Network managers have never been in a better position to negotiate meaningful Service Level Agreements (SLAs) with the outsourcing partners. SLAs have traditionally been fairly toothless, vanilla, 'one-size-fits-all' metrics applied by carriers to all customers with little in the way of customization. They also tend to play to the carriers’ core strengths, i.e. the resiliency of the core backbone network, with availability - and perhaps latency - being the key components. Now, clearly, having the network up and running is crucial, but there are some more detailed criteria that need to be considered.

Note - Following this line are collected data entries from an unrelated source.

First-principles data

## Li3SbSe3S (space group Cm)
vdW-DF3-opt2 results
average volume per atom: 24.1 Å3/atom

## K2Na2PbO4 (space group C2/m)
DFT-LDA results
average volume per atom: 16.2 Å3/atom

## Ga3Al5As8 (space group R3m)
r²SCAN results
average volume per atom: 22.8 Å3/atom

## GaAl2N3 (space group Imm2), uniaxial strain ε = +0.75% along [001]
GGA-PBEsol results
static εr: 9.0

The first is that, invariably, these metrics are monitored internally by the carrier with no independent review. In terms of ensuring the integrity of the SLA, this is a little like putting the foxes in charge of the henhouse. The second point is that availability and latency, while important, are blunt instruments when it comes to the overall performance of the network. There are a variety of other metrics which may have a stronger bearing on ensuring that mission-critical business processes are maintained.

  • Proactive versus reactive fault resolution: Proactive identification of 70 percent of faults may sound unreasonably optimistic, but customers can obtain these kinds of commitments from some network providers. Taking these kind of metrics into account at the SLA stage puts the onus of fault identification onto the partner provider and can have a hugely beneficial impact on the performance of the network.

  • Time to fix (not time to site): This is not simply about fielding a junior employee who may or may not have the experience to resolve a problem within a fixed time simply in order to tick a box and keep a promise made to a customer. (Wired Magazine in the US refers to these employees as 'Appeasement Engineers'.) Having 80 percent of problems fixed within five minutes and resolving 98 percent of faults without a site visit is a realistic commitment. The goal should be problem resolution, not simply a meaningless olive branch.

  • Time to provision: The last thing an organization needs is for delays in provisioning at the start of the relationship to impact on the performance of the network.

  • Management reporting: Online reporting is becoming more important as a means of providing visibility of network performance.

Now, clearly, having the network up and running is crucial, but there are some more detailed criteria that need to be considered.

  • Application-specific SLAs: Nobody wants a network for its own sake. It is there as an infrastructure for business applications. After all, the network manager of a transportation company may be able to live with intermittent interruptions to e-mail traffic, but will take a very different stance to the same problems occurring with the company's core logistics package.

Another key issue is whether SLAs are truly end-to-end. In many cases, performance guarantees are only applied across the carrier backbone while the tail circuits - the “last mile” of connectivity from the carrier's Point of Presence to the desktop - are often excluded from any agreement. This can lead to a finger-pointing exercise with the carrier saying, "It's not our fault," but that is of little consolation to the end-user who is denied access to applications or network resources. In truth, this is beginning to be addressed by some carriers, but the penalties for non-compliance are usually laughably inadequate.

So, the first step in negotiating SLAs is to make sure that the criteria genuinely reflect the requirements of the business. The second step is ensuring that the penalties for non-compliance have real teeth and provide more than just a slap on the wrist for an offending carrier. An SLA that strikes at the very lifeblood of a carrier, however draconian that sounds, would provide a real incentive for change. When our company strikes an SLA with its customer, we contract to rebate a significant proportion of our management fee if we fail to satisfy the criteria laid out up front. As this is our primary source of income, non-compliance has a direct impact on our bottom line and we are therefore highly motivated to ensure that problems either don't arise in the first place or are fixed promptly.